- **What you need to do**
1. State which 1954 Western featured Marilyn Monroe singing "One Silver Dollar," according to the text on cover songs.
2. For each statement, say whether it agrees with the text on cover songs, answering yes or no and quoting the words that decide it: (a) Reeve Carney is the great-nephew of Art Carney. (b) Erol Alkin is described as a German producer. (c) The Bandcamp spotlight presents five tunes.

- **Text section**
◇ ◇ ◇
So much goes on here at Cover Me, it can be easy to fall behind. So, today we begin a series where we collect the biggest news stories of the month in one place. If the pace sometimes becomes overwhelming, get up to speed right here. Think of it like Cliff Notes: Covers Edition.
Being raised in a Hollywood family as the great-nephew of actor Art Carney, Reeve Carney would naturally gravitate towards the stage. Indeed, for years he found his home on the concert stage as frontman for his band, Carney. His fame, though, came on a different stage altogether. When not performing with Carney the band, Carney the person stars as Peter Parker in the Broadway production of Spider-Man: Turn Off the Dark.
In its original incarnation, “Avalanche” represents everything we’ve grown to expect from Leonard Cohen. It’s got the whole package – his trademark morose baritone, undulating acoustic guitar picking, and a healthy dose of strings in the background. However, in the hands of this international team of musicians, led by German electronic producer Boys Noize and British producer Erol Alkin, the Canadian folkie’s work takes on an entirely different form. They even give the track a new subtitle, “Terminal Velocity.” The pair of dance heavyweights enlist British rocker Jarvis Cocker, frontman of the Britpop act Pulp, for vocal duties, having him basically narrate Cohen’s lyrics a few lines at a time like a book on tape.
On the back of their acclaimed quasi-comeback album Blood Pressures, the Kills have been touring hard. Their latest trek takes them through Australia, where they stopped in to Triple J to perform “Satellite” along with a new cover. They dug deep to perform “One Silver Dollar,” a song sung by Marilyn Monroe in the 1954 Western River of No Return.
This Week on Bandcamp rounds up our favorite covers to hit the site in the past seven days.
This week’s Bandcamp spotlight takes inspiration from Bollywood and the Boss, Brooklyn and Buenos Aires. Whether you’re into post-rock roar or delicate folk harmonies, these five tunes should be all you need to get through the weekend.
◇ ◇ ◇
- **Exercise data**
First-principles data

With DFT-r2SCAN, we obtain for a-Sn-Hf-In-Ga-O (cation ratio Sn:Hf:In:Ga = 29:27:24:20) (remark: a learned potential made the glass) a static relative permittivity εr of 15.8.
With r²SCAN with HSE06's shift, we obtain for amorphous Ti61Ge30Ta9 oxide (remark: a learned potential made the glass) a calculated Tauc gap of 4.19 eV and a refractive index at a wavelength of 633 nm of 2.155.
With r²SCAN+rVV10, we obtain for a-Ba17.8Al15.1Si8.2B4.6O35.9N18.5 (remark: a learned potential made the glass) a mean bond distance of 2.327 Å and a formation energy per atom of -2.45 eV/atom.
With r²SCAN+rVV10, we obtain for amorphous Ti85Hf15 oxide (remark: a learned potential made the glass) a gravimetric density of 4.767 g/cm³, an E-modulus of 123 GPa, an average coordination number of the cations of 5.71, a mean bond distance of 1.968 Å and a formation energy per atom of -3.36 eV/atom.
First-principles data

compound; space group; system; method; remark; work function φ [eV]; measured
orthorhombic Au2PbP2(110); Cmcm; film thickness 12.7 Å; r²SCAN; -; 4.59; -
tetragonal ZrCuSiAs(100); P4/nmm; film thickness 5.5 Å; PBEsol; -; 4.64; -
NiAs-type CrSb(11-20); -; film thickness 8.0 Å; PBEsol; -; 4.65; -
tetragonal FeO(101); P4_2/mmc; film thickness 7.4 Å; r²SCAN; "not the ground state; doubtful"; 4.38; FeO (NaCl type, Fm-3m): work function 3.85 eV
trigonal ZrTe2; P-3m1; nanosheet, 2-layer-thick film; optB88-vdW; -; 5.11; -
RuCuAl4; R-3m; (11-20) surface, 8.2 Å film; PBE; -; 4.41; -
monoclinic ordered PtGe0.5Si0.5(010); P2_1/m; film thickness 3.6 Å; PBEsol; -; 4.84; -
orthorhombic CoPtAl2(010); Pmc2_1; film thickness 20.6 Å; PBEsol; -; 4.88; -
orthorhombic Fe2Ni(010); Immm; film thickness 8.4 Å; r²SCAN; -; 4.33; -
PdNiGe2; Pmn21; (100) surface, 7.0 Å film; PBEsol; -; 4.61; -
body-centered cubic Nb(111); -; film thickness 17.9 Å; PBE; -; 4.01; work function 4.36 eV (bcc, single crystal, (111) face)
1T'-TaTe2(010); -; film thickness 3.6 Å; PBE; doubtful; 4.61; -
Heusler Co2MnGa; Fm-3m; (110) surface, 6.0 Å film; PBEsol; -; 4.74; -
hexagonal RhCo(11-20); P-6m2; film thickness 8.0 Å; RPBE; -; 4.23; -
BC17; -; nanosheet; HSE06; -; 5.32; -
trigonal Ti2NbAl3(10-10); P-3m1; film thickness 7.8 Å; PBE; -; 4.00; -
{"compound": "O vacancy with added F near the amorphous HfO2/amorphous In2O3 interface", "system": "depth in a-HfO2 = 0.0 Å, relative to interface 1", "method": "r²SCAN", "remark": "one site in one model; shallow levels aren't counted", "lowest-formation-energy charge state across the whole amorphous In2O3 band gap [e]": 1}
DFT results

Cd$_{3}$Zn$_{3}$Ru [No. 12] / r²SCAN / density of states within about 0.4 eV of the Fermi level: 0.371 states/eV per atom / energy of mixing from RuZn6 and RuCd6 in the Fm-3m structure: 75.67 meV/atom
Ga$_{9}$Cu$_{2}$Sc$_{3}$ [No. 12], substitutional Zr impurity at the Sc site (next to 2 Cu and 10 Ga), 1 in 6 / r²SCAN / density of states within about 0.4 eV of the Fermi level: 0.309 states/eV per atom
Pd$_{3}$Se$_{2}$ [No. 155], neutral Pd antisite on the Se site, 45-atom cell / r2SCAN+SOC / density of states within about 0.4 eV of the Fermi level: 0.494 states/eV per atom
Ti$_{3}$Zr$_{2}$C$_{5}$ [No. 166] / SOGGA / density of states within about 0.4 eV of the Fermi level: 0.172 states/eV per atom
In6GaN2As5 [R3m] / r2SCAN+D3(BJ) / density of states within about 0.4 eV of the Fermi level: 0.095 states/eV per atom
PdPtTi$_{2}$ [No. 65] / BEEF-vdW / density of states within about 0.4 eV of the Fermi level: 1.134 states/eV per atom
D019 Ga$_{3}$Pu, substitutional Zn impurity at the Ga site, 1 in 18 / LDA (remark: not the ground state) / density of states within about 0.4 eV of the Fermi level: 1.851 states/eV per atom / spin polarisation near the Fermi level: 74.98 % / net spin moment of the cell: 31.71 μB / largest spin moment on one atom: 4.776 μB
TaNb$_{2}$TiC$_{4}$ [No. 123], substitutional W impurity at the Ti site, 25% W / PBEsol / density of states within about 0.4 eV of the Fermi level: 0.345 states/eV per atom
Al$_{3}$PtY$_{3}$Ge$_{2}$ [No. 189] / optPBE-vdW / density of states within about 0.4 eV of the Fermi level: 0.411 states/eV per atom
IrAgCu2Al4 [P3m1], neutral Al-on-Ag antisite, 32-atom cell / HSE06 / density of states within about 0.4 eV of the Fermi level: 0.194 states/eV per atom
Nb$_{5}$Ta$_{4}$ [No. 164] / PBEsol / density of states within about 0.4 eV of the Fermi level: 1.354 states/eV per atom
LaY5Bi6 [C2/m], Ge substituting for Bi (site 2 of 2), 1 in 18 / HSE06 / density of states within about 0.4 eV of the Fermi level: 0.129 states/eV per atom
◇ ◇ ◇
- **Answers by task**
1. River of No Return

2. (a) Yes: "the great-nephew of actor Art Carney". (b) No: "British producer Erol Alkin". (c) Yes: "these five tunes should be all you need to get through the weekend".